* **Exercise requirements**: Using the travel piece on Slovenia, explain in one to three sentences why the brewery prints the capital's name as "LOO-BLAH-NAH" in capital letters.

* **Page extract**:
+ + + +

While biking and walking around Slovenia, writer Tracey Croke caught onto something: Slovenians seem to just “get” sustainable living. Turns out, gentle living and travel habits are part of a long-standing culture in this central European country.
It’s late afternoon in Slovenia’s leafy capital of Ljubljana. At a riverside café, I’m smirking at my branded glass of LOO-BLAH-NAH Gold Ale. The brewery’s use of SHOUTY CAPS is a cheeky nod to the common struggle visitors have in pronouncing the city of silent ‘J’s. Clearly, I’m not the first to miserably fail.
The word tickles me so much that I want to adopt it to write across those little green messages increasingly left in hotel bathrooms: “Save the planet: reuse towels.” Loo-blah-nah! Research shows that 90 percent of us want to travel better and half will pay more for more sustainable options. However, attracting the conscientious traveler coin is becoming a big greenwashing business. Cue the sustainable (cough; cost-saving) choice to opt out of room service, and let the expensive plastic bottles of water sit in the minibar.
Meanwhile, I can just chill out with my beer. The central European country of limestone peaks, vast forests, majestic cave systems and turquoise glacial lakes has been doing the environmental heavy lifting for travelers since 2015, with the enactment of the Slovenia Green program. Ljubljana is just one of 59 destinations (along with 143 accommodations, 61 restaurants (and a bunch of activities) that have been put through the wringer for us to prove that they are less impactful on the planet than other options.

+ + + +

* **Data supplied**:
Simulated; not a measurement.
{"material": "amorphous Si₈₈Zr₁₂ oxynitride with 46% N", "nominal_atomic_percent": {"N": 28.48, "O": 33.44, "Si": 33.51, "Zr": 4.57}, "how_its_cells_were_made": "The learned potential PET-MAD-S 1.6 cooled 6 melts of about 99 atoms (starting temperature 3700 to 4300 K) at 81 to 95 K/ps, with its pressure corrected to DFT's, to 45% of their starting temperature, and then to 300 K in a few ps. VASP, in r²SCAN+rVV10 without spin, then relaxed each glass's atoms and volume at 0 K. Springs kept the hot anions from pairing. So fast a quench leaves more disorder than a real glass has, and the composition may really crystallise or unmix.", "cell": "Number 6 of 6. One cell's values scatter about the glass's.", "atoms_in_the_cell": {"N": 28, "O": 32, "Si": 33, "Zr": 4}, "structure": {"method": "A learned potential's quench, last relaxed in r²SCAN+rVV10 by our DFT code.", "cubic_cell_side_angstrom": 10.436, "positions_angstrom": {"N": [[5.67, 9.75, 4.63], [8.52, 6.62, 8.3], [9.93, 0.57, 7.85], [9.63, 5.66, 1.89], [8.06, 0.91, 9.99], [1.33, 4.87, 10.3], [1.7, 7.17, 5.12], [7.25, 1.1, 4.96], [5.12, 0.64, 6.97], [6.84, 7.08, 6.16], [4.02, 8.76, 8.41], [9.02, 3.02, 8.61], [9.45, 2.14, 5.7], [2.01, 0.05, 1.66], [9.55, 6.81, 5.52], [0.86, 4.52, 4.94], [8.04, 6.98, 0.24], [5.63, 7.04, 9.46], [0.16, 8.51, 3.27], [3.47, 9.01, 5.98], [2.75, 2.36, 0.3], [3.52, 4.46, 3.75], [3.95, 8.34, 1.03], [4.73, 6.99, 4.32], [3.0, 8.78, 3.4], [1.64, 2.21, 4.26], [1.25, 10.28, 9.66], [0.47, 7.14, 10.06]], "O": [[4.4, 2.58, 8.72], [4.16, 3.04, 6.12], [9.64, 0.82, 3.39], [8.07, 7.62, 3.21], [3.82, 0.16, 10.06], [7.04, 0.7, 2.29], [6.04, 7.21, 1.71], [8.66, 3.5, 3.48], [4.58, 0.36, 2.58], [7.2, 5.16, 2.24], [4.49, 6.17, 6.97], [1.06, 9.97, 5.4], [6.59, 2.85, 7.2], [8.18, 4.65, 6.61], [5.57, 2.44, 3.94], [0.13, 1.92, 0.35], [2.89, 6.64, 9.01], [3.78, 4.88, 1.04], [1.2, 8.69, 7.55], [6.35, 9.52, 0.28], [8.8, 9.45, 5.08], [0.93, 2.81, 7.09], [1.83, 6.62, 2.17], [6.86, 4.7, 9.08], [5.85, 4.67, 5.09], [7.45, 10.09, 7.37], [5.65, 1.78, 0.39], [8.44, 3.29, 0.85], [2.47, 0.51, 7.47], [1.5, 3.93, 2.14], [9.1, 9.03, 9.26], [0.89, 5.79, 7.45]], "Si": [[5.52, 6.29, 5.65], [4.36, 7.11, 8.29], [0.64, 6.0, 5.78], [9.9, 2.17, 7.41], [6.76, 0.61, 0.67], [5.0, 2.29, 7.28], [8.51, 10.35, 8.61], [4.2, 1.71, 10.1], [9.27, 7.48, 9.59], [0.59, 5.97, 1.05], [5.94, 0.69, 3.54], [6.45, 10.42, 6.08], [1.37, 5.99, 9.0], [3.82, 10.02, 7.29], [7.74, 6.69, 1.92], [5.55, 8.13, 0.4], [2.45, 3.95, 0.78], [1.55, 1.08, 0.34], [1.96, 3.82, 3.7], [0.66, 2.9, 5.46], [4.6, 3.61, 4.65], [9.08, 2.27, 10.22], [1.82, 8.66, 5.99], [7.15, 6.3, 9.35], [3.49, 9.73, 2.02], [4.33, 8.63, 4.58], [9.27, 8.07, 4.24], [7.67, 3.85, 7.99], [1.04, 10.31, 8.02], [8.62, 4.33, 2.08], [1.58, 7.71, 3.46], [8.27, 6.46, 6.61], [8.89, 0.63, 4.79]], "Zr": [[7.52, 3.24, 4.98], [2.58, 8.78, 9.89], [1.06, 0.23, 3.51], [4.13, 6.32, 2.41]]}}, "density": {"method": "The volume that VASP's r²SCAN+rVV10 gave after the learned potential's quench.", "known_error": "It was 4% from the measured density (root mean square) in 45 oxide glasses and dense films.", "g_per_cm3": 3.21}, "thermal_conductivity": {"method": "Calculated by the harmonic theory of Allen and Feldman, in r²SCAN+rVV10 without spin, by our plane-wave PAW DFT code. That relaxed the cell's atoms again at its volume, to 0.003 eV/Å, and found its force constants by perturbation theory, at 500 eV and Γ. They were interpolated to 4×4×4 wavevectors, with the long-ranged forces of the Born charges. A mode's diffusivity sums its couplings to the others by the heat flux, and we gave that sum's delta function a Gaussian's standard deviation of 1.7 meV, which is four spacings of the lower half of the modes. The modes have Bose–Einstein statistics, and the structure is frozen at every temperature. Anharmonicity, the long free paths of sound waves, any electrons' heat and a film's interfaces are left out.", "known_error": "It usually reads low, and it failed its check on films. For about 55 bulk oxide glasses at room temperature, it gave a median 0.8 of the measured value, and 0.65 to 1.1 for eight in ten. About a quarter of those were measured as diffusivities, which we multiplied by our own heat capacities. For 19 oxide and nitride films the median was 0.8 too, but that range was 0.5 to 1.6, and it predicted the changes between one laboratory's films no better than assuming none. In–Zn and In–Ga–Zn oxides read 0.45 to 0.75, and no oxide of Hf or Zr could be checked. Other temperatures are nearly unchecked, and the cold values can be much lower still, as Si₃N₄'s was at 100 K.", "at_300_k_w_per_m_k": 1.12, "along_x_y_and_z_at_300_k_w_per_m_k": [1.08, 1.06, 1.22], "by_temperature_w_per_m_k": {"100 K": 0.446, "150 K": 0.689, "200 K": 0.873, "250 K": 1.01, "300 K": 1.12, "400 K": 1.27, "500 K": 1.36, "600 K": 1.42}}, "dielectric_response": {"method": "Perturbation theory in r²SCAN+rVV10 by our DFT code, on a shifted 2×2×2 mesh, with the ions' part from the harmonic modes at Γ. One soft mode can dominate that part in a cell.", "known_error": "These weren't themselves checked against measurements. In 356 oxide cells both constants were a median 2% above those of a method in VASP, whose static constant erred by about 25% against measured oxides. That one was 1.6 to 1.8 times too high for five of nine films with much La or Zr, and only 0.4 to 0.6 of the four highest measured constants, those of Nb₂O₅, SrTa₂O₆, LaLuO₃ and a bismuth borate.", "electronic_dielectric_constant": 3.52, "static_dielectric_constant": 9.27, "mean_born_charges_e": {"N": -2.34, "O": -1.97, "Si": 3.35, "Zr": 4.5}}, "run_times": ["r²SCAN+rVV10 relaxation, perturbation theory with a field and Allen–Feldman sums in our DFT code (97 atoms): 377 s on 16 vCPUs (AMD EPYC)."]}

+ + + +

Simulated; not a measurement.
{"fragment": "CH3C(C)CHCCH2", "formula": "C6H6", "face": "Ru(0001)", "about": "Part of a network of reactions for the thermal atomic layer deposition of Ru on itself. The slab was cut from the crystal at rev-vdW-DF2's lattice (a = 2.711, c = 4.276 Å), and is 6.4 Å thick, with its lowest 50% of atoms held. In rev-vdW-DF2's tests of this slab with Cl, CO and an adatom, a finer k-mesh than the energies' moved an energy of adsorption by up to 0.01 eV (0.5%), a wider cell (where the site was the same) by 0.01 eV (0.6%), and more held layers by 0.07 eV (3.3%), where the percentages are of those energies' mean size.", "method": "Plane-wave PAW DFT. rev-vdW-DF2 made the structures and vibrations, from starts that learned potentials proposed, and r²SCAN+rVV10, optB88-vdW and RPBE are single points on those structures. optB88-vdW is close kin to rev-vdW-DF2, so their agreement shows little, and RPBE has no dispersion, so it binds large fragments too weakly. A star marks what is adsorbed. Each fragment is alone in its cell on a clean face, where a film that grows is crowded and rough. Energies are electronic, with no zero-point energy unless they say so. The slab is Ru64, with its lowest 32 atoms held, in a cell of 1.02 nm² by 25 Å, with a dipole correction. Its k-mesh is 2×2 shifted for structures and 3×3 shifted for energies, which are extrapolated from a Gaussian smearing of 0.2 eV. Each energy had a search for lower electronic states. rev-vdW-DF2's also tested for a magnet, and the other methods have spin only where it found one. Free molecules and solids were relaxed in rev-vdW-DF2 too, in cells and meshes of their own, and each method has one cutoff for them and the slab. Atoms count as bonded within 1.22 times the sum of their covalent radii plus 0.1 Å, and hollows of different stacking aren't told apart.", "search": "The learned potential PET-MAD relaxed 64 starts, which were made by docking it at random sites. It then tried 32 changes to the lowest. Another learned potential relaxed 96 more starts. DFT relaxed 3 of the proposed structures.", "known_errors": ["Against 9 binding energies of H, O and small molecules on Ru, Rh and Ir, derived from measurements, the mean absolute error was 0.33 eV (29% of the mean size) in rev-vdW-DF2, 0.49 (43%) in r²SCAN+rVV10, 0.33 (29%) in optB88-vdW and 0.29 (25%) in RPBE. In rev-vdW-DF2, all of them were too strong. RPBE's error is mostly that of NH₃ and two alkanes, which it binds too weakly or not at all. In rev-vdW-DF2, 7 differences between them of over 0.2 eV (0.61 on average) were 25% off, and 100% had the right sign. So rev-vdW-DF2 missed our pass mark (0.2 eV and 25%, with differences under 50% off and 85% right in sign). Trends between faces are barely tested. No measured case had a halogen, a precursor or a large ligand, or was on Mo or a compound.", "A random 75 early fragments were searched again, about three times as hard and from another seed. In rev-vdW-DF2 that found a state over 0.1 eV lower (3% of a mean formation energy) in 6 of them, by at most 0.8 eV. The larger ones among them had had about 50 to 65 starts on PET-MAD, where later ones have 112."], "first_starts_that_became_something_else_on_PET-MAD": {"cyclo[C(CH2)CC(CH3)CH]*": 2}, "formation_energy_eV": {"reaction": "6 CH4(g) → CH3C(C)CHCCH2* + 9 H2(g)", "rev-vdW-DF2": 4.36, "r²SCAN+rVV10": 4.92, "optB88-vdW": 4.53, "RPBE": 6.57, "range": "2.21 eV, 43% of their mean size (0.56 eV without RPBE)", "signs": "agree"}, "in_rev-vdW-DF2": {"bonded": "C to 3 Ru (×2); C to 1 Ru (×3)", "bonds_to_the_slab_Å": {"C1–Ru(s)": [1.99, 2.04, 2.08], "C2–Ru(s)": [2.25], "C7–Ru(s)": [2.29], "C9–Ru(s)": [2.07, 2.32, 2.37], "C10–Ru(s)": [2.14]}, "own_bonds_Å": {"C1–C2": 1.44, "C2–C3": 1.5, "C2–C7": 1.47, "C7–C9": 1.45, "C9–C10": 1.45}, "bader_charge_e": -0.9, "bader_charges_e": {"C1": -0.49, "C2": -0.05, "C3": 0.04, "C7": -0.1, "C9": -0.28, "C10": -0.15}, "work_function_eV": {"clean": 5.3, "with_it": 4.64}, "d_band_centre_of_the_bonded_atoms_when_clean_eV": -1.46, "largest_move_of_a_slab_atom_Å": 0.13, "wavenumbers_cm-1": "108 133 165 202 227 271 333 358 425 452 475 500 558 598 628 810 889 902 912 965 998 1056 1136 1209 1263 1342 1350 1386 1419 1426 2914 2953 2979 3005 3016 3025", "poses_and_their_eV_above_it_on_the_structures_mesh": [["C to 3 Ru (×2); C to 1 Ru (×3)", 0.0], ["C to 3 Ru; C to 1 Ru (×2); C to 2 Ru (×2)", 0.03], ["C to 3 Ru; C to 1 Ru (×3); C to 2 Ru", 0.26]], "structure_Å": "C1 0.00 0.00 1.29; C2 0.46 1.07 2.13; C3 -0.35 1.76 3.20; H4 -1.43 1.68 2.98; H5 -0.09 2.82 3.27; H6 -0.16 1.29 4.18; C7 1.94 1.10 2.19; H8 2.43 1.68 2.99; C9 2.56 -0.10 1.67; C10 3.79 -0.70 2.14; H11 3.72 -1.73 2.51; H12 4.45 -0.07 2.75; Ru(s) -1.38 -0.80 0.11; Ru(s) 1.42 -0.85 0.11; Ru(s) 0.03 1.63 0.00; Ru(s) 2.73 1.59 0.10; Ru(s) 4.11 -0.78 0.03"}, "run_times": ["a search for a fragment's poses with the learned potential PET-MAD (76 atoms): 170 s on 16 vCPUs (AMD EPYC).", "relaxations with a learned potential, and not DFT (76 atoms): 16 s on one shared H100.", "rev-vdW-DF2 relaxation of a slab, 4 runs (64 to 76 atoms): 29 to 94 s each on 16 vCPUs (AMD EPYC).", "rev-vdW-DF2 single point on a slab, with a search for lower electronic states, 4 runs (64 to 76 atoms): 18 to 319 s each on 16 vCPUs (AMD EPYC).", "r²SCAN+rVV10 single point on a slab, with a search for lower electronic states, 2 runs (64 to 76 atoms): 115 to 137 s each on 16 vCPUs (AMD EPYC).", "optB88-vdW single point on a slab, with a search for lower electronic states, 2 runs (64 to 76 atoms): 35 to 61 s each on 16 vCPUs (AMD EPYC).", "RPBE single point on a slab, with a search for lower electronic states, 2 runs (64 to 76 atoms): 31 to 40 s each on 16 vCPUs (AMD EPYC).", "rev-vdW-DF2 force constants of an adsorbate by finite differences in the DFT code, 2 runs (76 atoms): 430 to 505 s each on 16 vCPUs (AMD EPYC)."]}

+ + + +

* **Reply**: The brewery's capitalized spelling is a cheeky nod to the trouble visitors commonly have pronouncing Ljubljana, the city of silent "J"s.